Each of us has a different perspective on those issues, and each of us will speak from that perspective. Later you’ll hear Melissa "whip-crack-away" Longwill speak about her experiences as someone who identifies as neither old-guard or new-guard; George "please sir, may I have another" Zafirou will address issues of queer sexuality and gender panic, and Lloyd "stop it! that tickles" Grosse will look at the specific challenges of the future and propose some action for our community to meet those challenges.

I’ve been asked to speak here tonight as a member of the "new guard" but I have to say I never really considered myself part of either the new (or the old) guard before. I’m 33 years old, which doesn’t make me particularly young, and while I’m reasonably new to the leather scene, I’m not entirely green either.

I have a great deal of respect, and admiration for, the more established players in our community – they have a wealth of experience and ability that I can only hope to emulate. But I have little time for the internecine squabbles, the rigid formality and the cliquishness that I believe also characterise our community. I believe we should openly welcome difference, that there should be a place at our table for every player, whether they fit the established mould or not.

While leathersex is becoming more and more popular, being a member of the leather community is not. The image many outsiders have of us is that we’re a bunch of old men, fighting amongst ourselves for political advantage, making points of order and generally being dull. When I come up the stairs at the Barracks after a leather pride meeting, people say to me "How are the dinosaurs? What are they fighting over this week?" And these people are SM players, like you and me. They’ll all be at Inquisition next weekend, they wear leather, many of them have been on the scene for a long time. But they don’t see themselves as part of the leather community. And that’s a great pity.

Today’s leather community is no longer the homogenous entity it once was, with a strictly-defined membership and carefully codified rules. SM sexuality is now much more widespread: many of the boys on the dance floor of the Shift, and the girls on the dance floor of … wherever it is girls go to dance … are all practicing their own individual brands of leathersex. Some of the old guard here might dismiss these new players as mere dabblers, but they are players nonetheless and we must find a place for them and give them opportunities to develop the skills that will make them capable and responsible members of our community.

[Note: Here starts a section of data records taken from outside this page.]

First-principles data

[WC] LaFeO3 (space group R-3c), ↑↑↓↓ spin order: magnetic moment = 0.00 μ_B/atom; vs measured: LaFeO3 (orthorhombic perovskite, Pnma): saturation moment per atom 0.0088 μB (single crystal, in a saturating field, weak ferromagnetic moment of canted antiferromagnet)
[DFT-PBEsol] Be2HgZn2Se5 (space group R3m), +1.5% [11-20] uniaxial strain: electron effective mass m* = 0.11 m_0
[RPA@r²SCAN] Nb2CoAl3 (space group R-3m): E_form = -0.43 eV per atom
[HSEsol] KCoAu3C6N6 (space group P312) (remark: doubtful: the run may have ended in a false, metastable or unconverged electronic or spin state): magnetic moment = 0.06 μ_B/atom
[DFT-r2SCAN] tetragonal LaVO4 (space group I41/amd), biaxially strained by +2.25% in the (001) plane, cell otherwise fixed: calculated smallest valence-to-conduction band gap at the same k-point = 3.426 eV
[DFT-r2SCAN] Pb2Hf2ZrO8 (space group C2/m): calculated E_gap = 3.75 eV
[WC] TiCo (space group Pm-3m) (remark: doubtful: the cell isn't fully relaxed): near-Fermi-level density of states (DOS, window half-width ≈ 0.2 eV) = 1.378 states/eV per atom, mean magnitude of the group velocity on the Fermi surface = 3.219 10⁵ m/s, largest on-site spin moment = 0.000 μB
[DFT-PBEsol] LiMgPtBi (space group F-43m): bulk modulus B = 82 GPa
Simulation summary

compound  symmetry  case  functional  remark  result
zinc-blende gallium phosphide  F-43m  Mg_Ga center, net charge -1 per defect, number density 1 x 10^20/cm^3, scattering by free charge carriers excluded  PBEsol (partly with r²SCAN force constants) + T-matrix and Boltzmann transport  the same calculation in r2SCAN missed its lab check on dopants that give free carriers; the defect's scattering is probably a little low  average phonon-defect scattering rate at 0.5 THz due to force-constant changes only 0.012 ns⁻¹; average phonon-defect scattering rate at 1 THz due to force-constant changes only 0.21 ns⁻¹; average phonon-defect scattering rate at 1.5 THz due to force-constant changes only 1.7 ns⁻¹; average phonon-defect scattering rate at 2 THz due to force-constant changes only 22 ns⁻¹; average phonon-defect scattering rate at 3 THz due to force-constant changes only 41 ns⁻¹
monoclinic gallium oxide  -  Ca_Ga center, octahedral Ga position, defect charge -1, N_defect = 1 x 10^20 cm^-3, carrier scattering of phonons omitted  PBEsol (partly with r²SCAN force constants) + T-matrix and Boltzmann transport  the same calculation in r2SCAN missed its lab check on dopants that give free carriers; the defect's scattering is probably a little low; the longest shear waves are probably too slow  average phonon-defect scattering rate at 1 THz due to force-constant changes only 0.32 ns⁻¹
diamond-cubic germanium  Fd-3m  Feᵢ center, defect density 1e20 cm-3, +1 charge state, 3 unpaired spins, electron-phonon scattering not included  HSE06 (partly with r²SCAN force constants) + T-matrix and Boltzmann transport  the same calculation in r2SCAN missed its lab check on dopants that give free carriers; leaves out scattering by the defect's spin or reorientation; rough, as its electronic state depends on the k-points; rough, as an atom is too loosely held to be harmonic  average phonon-defect scattering rate at 0.5 THz due to force-constant changes only 0.043 ns⁻¹; average phonon-defect scattering rate at 1 THz due to force-constant changes only 1.4 ns⁻¹; average phonon-defect scattering rate at 1.5 THz due to force-constant changes only 100 ns⁻¹; average phonon-defect scattering rate at 2 THz due to force-constant changes only 45 ns⁻¹; average phonon-defect scattering rate at 3 THz due to force-constant changes only 27 ns⁻¹; average phonon-defect scattering rate at 4 THz due to force-constant changes only 30 ns⁻¹
corundum (alumina)  -  Ru_Al center, net charge -1 per defect, number density 1 x 10^20/cm^3, scattering by free charge carriers excluded  r²SCAN + T-matrix and Boltzmann transport  this method missed its lab check on dopants that give free carriers; the defect's scattering is probably a little low  average phonon-defect scattering rate at 2 THz due to force-constant changes only 0.43 ns⁻¹; average phonon-defect scattering rate at 3 THz due to force-constant changes only 2.3 ns⁻¹; average phonon-defect scattering rate at 4 THz due to force-constant changes only 8.1 ns⁻¹; average phonon-defect scattering rate at 6 THz due to force-constant changes only 47 ns⁻¹; average phonon-defect scattering rate at 8 THz due to force-constant changes only 74 ns⁻¹; average phonon-defect scattering rate at 12 THz due to force-constant changes only 130 ns⁻¹
baddeleyite-type hafnium oxide  -  H_O center, threefold-coordinated O site, charge state -1, H displaced off-site on relaxation, free-carrier scattering neglected, defect concentration 1×10²⁰ cm⁻³  HSE06 (partly with r²SCAN force constants) + T-matrix and Boltzmann transport  the same calculation in r2SCAN missed its lab check on dopants that give free carriers; the defect's scattering is probably a little low; the change in the bonds probably reaches beyond the atoms calculated; the host's anharmonic force constants fit less well than usual; rough, as an atom is too loosely held to be harmonic  average phonon-defect scattering rate at 1.5 THz due to force-constant changes only 17 ns⁻¹; average phonon-defect scattering rate at 2 THz due to force-constant changes only 100 ns⁻¹; average phonon-defect scattering rate at 3 THz due to force-constant changes only 79 ns⁻¹; average phonon-defect scattering rate at 4 THz due to force-constant changes only 73 ns⁻¹; average phonon-defect scattering rate at 6 THz due to force-constant changes only 84 ns⁻¹; average phonon-defect scattering rate at 8 THz due to force-constant changes only 100 ns⁻¹
ZB gallium arsenide  -  Alᵢ center, net charge +3 per defect, number density 1 x 10^20/cm^3, scattering by free charge carriers excluded  HSE06 (partly with r²SCAN force constants) + T-matrix and Boltzmann transport  the same calculation in r2SCAN missed its lab check on dopants that give free carriers; the defect's scattering is probably a little low  average phonon-defect scattering rate at 0.5 THz due to force-constant changes only 0.0082 ns⁻¹; average phonon-defect scattering rate at 1 THz due to force-constant changes only 0.20 ns⁻¹; average phonon-defect scattering rate at 1.5 THz due to force-constant changes only 3.0 ns⁻¹; average phonon-defect scattering rate at 2 THz due to force-constant changes only 62 ns⁻¹; average phonon-defect scattering rate at 3 THz due to force-constant changes only 54 ns⁻¹; average phonon-defect scattering rate at 4 THz due to force-constant changes only 210 ns⁻¹
zinc-blende InP  F-43m  Ta on In's site, neutral, 2 unpaired electrons, 1e20 defects/cm³  HSE06 (partly with r²SCAN force constants) + T-matrix and Boltzmann transport  the same calculation in r2SCAN missed its lab check; leaves out scattering by the defect's spin or reorientation; from a small supercell, whose images affect the defect strongly  average phonon-defect scattering rate at 0.5 THz due to force-constant changes only 0.013 ns⁻¹; average phonon-defect scattering rate at 1 THz due to force-constant changes only 0.29 ns⁻¹; average phonon-defect scattering rate at 1.5 THz due to force-constant changes only 2.8 ns⁻¹; average phonon-defect scattering rate at 2 THz due to force-constant changes only 19 ns⁻¹; average phonon-defect scattering rate at 3 THz due to force-constant changes only 18 ns⁻¹
β-silicon carbide  -  Bi_Si center, net charge +1 per defect, number density 1 x 10^20/cm^3, scattering by free charge carriers excluded  r²SCAN + T-matrix and Boltzmann transport  this method missed its lab check on dopants that give free carriers; the defect's scattering is probably a little low  average phonon-defect scattering rate at 2 THz due to force-constant changes only 0.030 ns⁻¹; average phonon-defect scattering rate at 3 THz due to force-constant changes only 0.21 ns⁻¹; average phonon-defect scattering rate at 4 THz due to force-constant changes only 0.97 ns⁻¹; average phonon-defect scattering rate at 6 THz due to force-constant changes only 12 ns⁻¹; average phonon-defect scattering rate at 8 THz due to force-constant changes only 83 ns⁻¹; average phonon-defect scattering rate at 12 THz due to force-constant changes only 31 ns⁻¹
zinc-blende aluminum antimonide  -  Sn_Al center, net charge +1 per defect, number density 1 x 10^20/cm^3, scattering by free charge carriers excluded  HSE06 (partly with r²SCAN force constants) + T-matrix and Boltzmann transport  the same calculation in r2SCAN missed its lab check on dopants that give free carriers; the defect's scattering is probably a little low  average phonon-defect scattering rate at 0.5 THz due to force-constant changes only 0.0025 ns⁻¹; average phonon-defect scattering rate at 1 THz due to force-constant changes only 0.071 ns⁻¹; average phonon-defect scattering rate at 1.5 THz due to force-constant changes only 0.76 ns⁻¹; average phonon-defect scattering rate at 2 THz due to force-constant changes only 8.4 ns⁻¹; average phonon-defect scattering rate at 3 THz due to force-constant changes only 5.7 ns⁻¹
cubic boron arsenide  F-43m  Mgᵢ center, net charge +2 per defect, number density 1 x 10^20/cm^3, scattering by free charge carriers excluded  HSE06 (partly with r²SCAN force constants) + T-matrix and Boltzmann transport  the same calculation in r2SCAN missed its lab check on dopants that give free carriers; from a small supercell, whose images affect the defect strongly  average phonon-defect scattering rate at 1.5 THz due to force-constant changes only 0.091 ns⁻¹; average phonon-defect scattering rate at 2 THz due to force-constant changes only 0.31 ns⁻¹; average phonon-defect scattering rate at 3 THz due to force-constant changes only 2.0 ns⁻¹; average phonon-defect scattering rate at 4 THz due to force-constant changes only 12 ns⁻¹; average phonon-defect scattering rate at 6 THz due to force-constant changes only 85 ns⁻¹; average phonon-defect scattering rate at 8 THz due to force-constant changes only 89 ns⁻¹
wurtzite gallium nitride  P6₃mc  Ge_Ga center, net charge +1 per defect, number density 1 x 10^20/cm^3, scattering by free charge carriers excluded  r²SCAN + T-matrix and Boltzmann transport  this method missed its lab check on dopants that give free carriers; the defect's scattering is probably a little low  average phonon-defect scattering rate at 1 THz due to force-constant changes only 0.0034 ns⁻¹; average phonon-defect scattering rate at 1.5 THz due to force-constant changes only 0.018 ns⁻¹; average phonon-defect scattering rate at 2 THz due to force-constant changes only 0.061 ns⁻¹; average phonon-defect scattering rate at 3 THz due to force-constant changes only 0.38 ns⁻¹; average phonon-defect scattering rate at 4 THz due to force-constant changes only 1.9 ns⁻¹; average phonon-defect scattering rate at 6 THz due to force-constant changes only 11 ns⁻¹
zinc-blende boron phosphide  -  Sn_P center, net charge -1 per defect, number density 1 x 10^20/cm^3, scattering by free charge carriers excluded  r²SCAN + T-matrix and Boltzmann transport  this method missed its lab check on dopants that give free carriers  average phonon-defect scattering rate at 1.5 THz due to force-constant changes only 0.0066 ns⁻¹; average phonon-defect scattering rate at 2 THz due to force-constant changes only 0.020 ns⁻¹; average phonon-defect scattering rate at 3 THz due to force-constant changes only 0.11 ns⁻¹; average phonon-defect scattering rate at 4 THz due to force-constant changes only 0.41 ns⁻¹; average phonon-defect scattering rate at 6 THz due to force-constant changes only 6.6 ns⁻¹; average phonon-defect scattering rate at 8 THz due to force-constant changes only 44 ns⁻¹
bixbyite indium oxide  -  Sn_In center, indium site of S₆ point symmetry, charge q = +1, scattering from mobile carriers omitted, [defect] = 1 × 10²⁶ m⁻³  PBEsol (partly with r²SCAN force constants) + T-matrix and Boltzmann transport  the same calculation in r2SCAN missed its lab check on dopants that give free carriers; the defect's scattering is probably a little low  average phonon-defect scattering rate at 0.5 THz due to force-constant changes only 0.0021 ns⁻¹; average phonon-defect scattering rate at 1 THz due to force-constant changes only 0.032 ns⁻¹; average phonon-defect scattering rate at 1.5 THz due to force-constant changes only 0.16 ns⁻¹; average phonon-defect scattering rate at 2 THz due to force-constant changes only 0.54 ns⁻¹; average phonon-defect scattering rate at 3 THz due to force-constant changes only 6.9 ns⁻¹; average phonon-defect scattering rate at 4 THz due to force-constant changes only 11 ns⁻¹
rock-salt magnesium oxide  -  Br_O center, net charge +1 per defect, number density 1 x 10^20/cm^3, scattering by free charge carriers excluded  HSE06 (partly with r²SCAN force constants) + T-matrix and Boltzmann transport  the same calculation in r2SCAN missed its lab check on dopants that give free carriers; the defect's scattering is probably a little low  average phonon-defect scattering rate at 2 THz due to force-constant changes only 0.17 ns⁻¹; average phonon-defect scattering rate at 3 THz due to force-constant changes only 1.2 ns⁻¹; average phonon-defect scattering rate at 4 THz due to force-constant changes only 5.2 ns⁻¹; average phonon-defect scattering rate at 6 THz due to force-constant changes only 83 ns⁻¹; average phonon-defect scattering rate at 8 THz due to force-constant changes only 220 ns⁻¹; average phonon-defect scattering rate at 12 THz due to force-constant changes only 240 ns⁻¹
cubic boron nitride  -  Ni_B center, 1×10^20 uncharged defects per cm³, each with 3 unpaired electrons  HSE06 (partly with r²SCAN force constants) + T-matrix and Boltzmann transport  the same calculation in r2SCAN missed its lab check; leaves out scattering by the defect's spin or reorientation; from a small supercell, whose images affect the defect strongly  average phonon-defect scattering rate at 3 THz due to force-constant changes only 0.073 ns⁻¹; average phonon-defect scattering rate at 4 THz due to force-constant changes only 0.24 ns⁻¹; average phonon-defect scattering rate at 6 THz due to force-constant changes only 1.5 ns⁻¹; average phonon-defect scattering rate at 8 THz due to force-constant changes only 6.3 ns⁻¹; average phonon-defect scattering rate at 12 THz due to force-constant changes only 98 ns⁻¹; average phonon-defect scattering rate at 16 THz due to force-constant changes only 120 ns⁻¹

It is no longer acceptable for us to meet in private, to guard our knowledge and skills as if it were "secret leathermen’s business", or to exclude newcomers from our events. SM is part of the lives of young and old men and women from all walks of life; there are as many different approaches to it as there are players, and we can all learn from each other. It’s crucial to our survival as a community that we welcome these new players, and make ourselves relevant to them.

Regardless of whether we’re old guard or new guard, we’re all avant-garde. We’re sexual revolutionaries, pushing our own boundaries and those of the world in which we live.

And the first duty of the revolutionary is to survive.